For a deeper introduction to Kano categories, the questionnaire, and the evaluation table, see the Kano model guide.
Step-by-Step Guide: How to Fill Out the VPC
Phase 1: Create the Customer Profile (Always First)
Step 1 — Define the customer segment. Choose a specific segment. Not “our customers” but “private customers under 40 who are filing a vehicle damage claim for the first time.” The more specific, the more useful. A VPC for “everyone” is a VPC for no one.
Step 2 — Collect jobs. Start with functional jobs, then add social and emotional ones. Formulate from the customer’s first-person perspective. Use the question: “What are you trying to get done?” — not “What do you want from us?”
Step 3 — Document pains. For each job: What can go wrong? What frustrates? What costs too much? Use the three categories: undesired outcomes, obstacles, risks.
Step 4 — Document gains. For each job: What would be the best possible outcome? What do you expect at minimum? What would positively surprise you?
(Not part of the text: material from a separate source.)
Cl-exchanged Si(110):H (one H per top Si atom) with 0.8 H per nm² converted to Cl, 1.25 nm² cell by r²SCAN+rVV10 (remark: this method missed its lab check on level shifts) => highest occupied level of the slab's upper half (relative to vacuum) -4.99 eV, lowest unoccupied level of the slab's upper half (relative to vacuum) -3.76 eV
beta-N₄Si₃, native Si interstitial (Siᵢ), net spin 1 μB at charge +3 and 0 μB at charge +2, in a metastable form at charge +2 by DD-r²SCAN + one-dimensional multiphonon theory with HSE06 coupling (remark: the repulsion is overstated; such values missed their lab check badly, and real capture can be far faster) => direct multiphonon capture cross-section at 300 K (hole capture at charge +2) 1.3e-23 cm²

Step 5 — Prioritize. Not all jobs, pains, and gains are equally important. Mark the top 3 in each category. Use the Kano model or a simple impact rating (high/medium/low) for this.
Phase 2: Create the Value Map
Step 6 — List offering elements. What do you specifically offer? Products, services, digital features, personal consulting.
Step 7 — Assign pain relievers. For each prioritized pain: which element of your offering solves it? Draw lines from pain reliever to pain. Missing connections reveal gaps.
Step 8 — Assign gain creators. For each prioritized gain: which element of your offering produces it? Here too: missing connections are gaps.
Phase 3: Assess Fit
Step 9 — Check coverage. Go through all prioritized jobs, pains, and gains. For how many do you have at least one pain reliever or gain creator? The coverage rate shows how strong your fit is.
Step 10 — Close or accept gaps. Not every gap needs to be closed. Some pains you can’t solve (e.g., regulatory waiting periods). Document deliberate gaps — they are strategic decisions, not oversights.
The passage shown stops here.